YARP is written by and for researchers in robotics, particularly humanoid robotics, who find themselves with a complicated pile of hardware to control with an equally complicated pile of software. At the time of writing (*), running decent visual, auditory, and tactile perception while performing elaborate motor control in real-time requires a lot of computation. The easiest and most scalable way to do this right now is to have a cluster of computers. Every year what one machine can do grows, but so do our demands. YARP is a set of tools we have found useful for meeting our computational needs for controlling various humanoid robots.

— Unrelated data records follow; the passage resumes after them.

Computed values

Compound & Space group & System & Theory & Remark & Result & lab value \\
\hline
C5 N1 Nb6 & P-31m & under biaxial strain of -1.5% in the (0001) plane & DFT-r2SCAN & - & density of electronic states g(E) within roughly 0.4 eV on either side of the Fermi level 0.417 states/eV per atom; ΔE vs. the undeformed cell 10.64 meV per atom; mean in-plane stress σ_∥ (positive = tensile) -9.716 GPa & - \\
C9H3BCl4F2N2 & P-1 & at 3 GPa & HISS & - & conduction-band effective mass 1.95 mₑ & - \\
tetragonal W₅Si₃ & - & 6 GPa & DFT-r2SCAN & - & density of electronic states g(E) within roughly 0.4 eV on either side of the Fermi level 0.515 states/eV per atom & - \\
cerium copper silicide CeCu₂Si₂ & I4/mmm & - & r2SCAN-L & doubtful: it includes the strain energy of another functional's geometry & E_form -0.54 eV atom⁻¹ & - \\
C₁₀H₈Br₂Fe & P2₁ & 4 GPa & HSE12s & - & calculated direct band gap 5.525 eV & - \\
Pb2CdBr6 & P-31m & -1.5% uniaxial strain along [11-20] & rev-vdW-DF2 & - & ΔE vs. the undeformed cell 0.642 meV per atom; applied uniaxial stress (σ > 0 for tension) -0.361 GPa & - \\
zirconium tantalum vanadium germanide Zr₂TaVGe₂ & Immm & - & optB88-vdW & - & density of electronic states g(E) within roughly 0.2 eV on either side of the Fermi level 0.545 states/eV per atom & - \\
Sn4SSeTe2 & Cmmm & - & DFT-PBEsol & - & volume per atom 28.1 Å3/atom & - \\
tin yttrium sulfide SnY₄S₇ & P-3m1 & - & r2SCAN+rVV10 & - & mass per unit volume 3.831 g/cm³; average nearest-neighbor distance 2.715 angstrom; unit cell dimension a 4.018 angstrom; cell length c 21.66 angstrom; average distance from the Y site to its 6 nearest neighbors 2.772 angstrom & - \\
neptunium palladium germanide NpPd₂Ge₂ & I4/mmm & - & DFT-r2SCAN & - & density of electronic states g(E) within roughly 0.2 eV on either side of the Fermi level 0.701 states/eV per atom; spin polarization near the Fermi level 9.15 %; largest local spin magnetic moment μ_spin 3.898 Bohr magnetons & - \\
indium nickel fluoride InNiF₃ & Pm-3m & - & v2-sregTM & - & largest local spin magnetic moment μ_spin 1.681 Bohr magnetons & - \\
intermetallic LaLiIn & P6₃/mmc & - & PET-MAD-S 1.6 (machine-learned potential) & - & Hill-averaged shear modulus G_H 20.01 GPa; modulus of elasticity (Hill average) 51.44 GPa; isotropic Poisson ratio (VRH) 0.286; polycrystalline longitudinal sound velocity 3.480 km/s; polycrystalline transverse sound velocity 1.906 km/s; Θ_D (elastic) 213.0 K & - \\
intermetallic HfAuZn₄ & P6/mmm & -1.6% uniaxial deformation along [0001] & OFR2 & - & density of electronic states g(E) within roughly 0.2 eV on either side of the Fermi level 0.343 states/eV per atom & - \\
intermetallic NiFe & Pm-3m & - & WC & doubtful: it includes the strain energy of another functional's geometry & energy per atom referenced to the P42/mmc structure 145.5 meV per atom & - \\
BaLaFeTiO6 & I-4 & - & MACE-MPA-0 (machine-learned potential) & not the ground state & volume per atom 12.9 Å3/atom & - \\
CaCu5-type YCo₅ & - & - & PET-OMat-S (machine-learned potential) & - & volume per atom 13.7 Å3/atom & volume = 13.88 Å³/atom (diffraction) \\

The components of YARP can be broken down into:

  • YARP_os - interfacing with the operating system(s) to support easy streaming of data across many threads across many machines. YARP is written to be OS neutral, and has been used on Linux, Microsoft Windows, Apple macOS and iOS, Solaris, and Android. YARP uses the open-source ACE (ADAPTIVE Communication Environment) library, which is portable across a very broad range of environments, and YARP inherits that portability. YARP is written almost entirely in C++.
  • YARP_sig - performing common signal processing tasks (visual, auditory) in an open manner easily interfaced with other commonly used libraries, for example OpenCV.
  • YARP_dev - interfacing with common devices used in robotics: framegrabbers, digital cameras, motor control boards, etc.

These components are maintained separately. The core component is YARP_os, which must be available before the other components can be used.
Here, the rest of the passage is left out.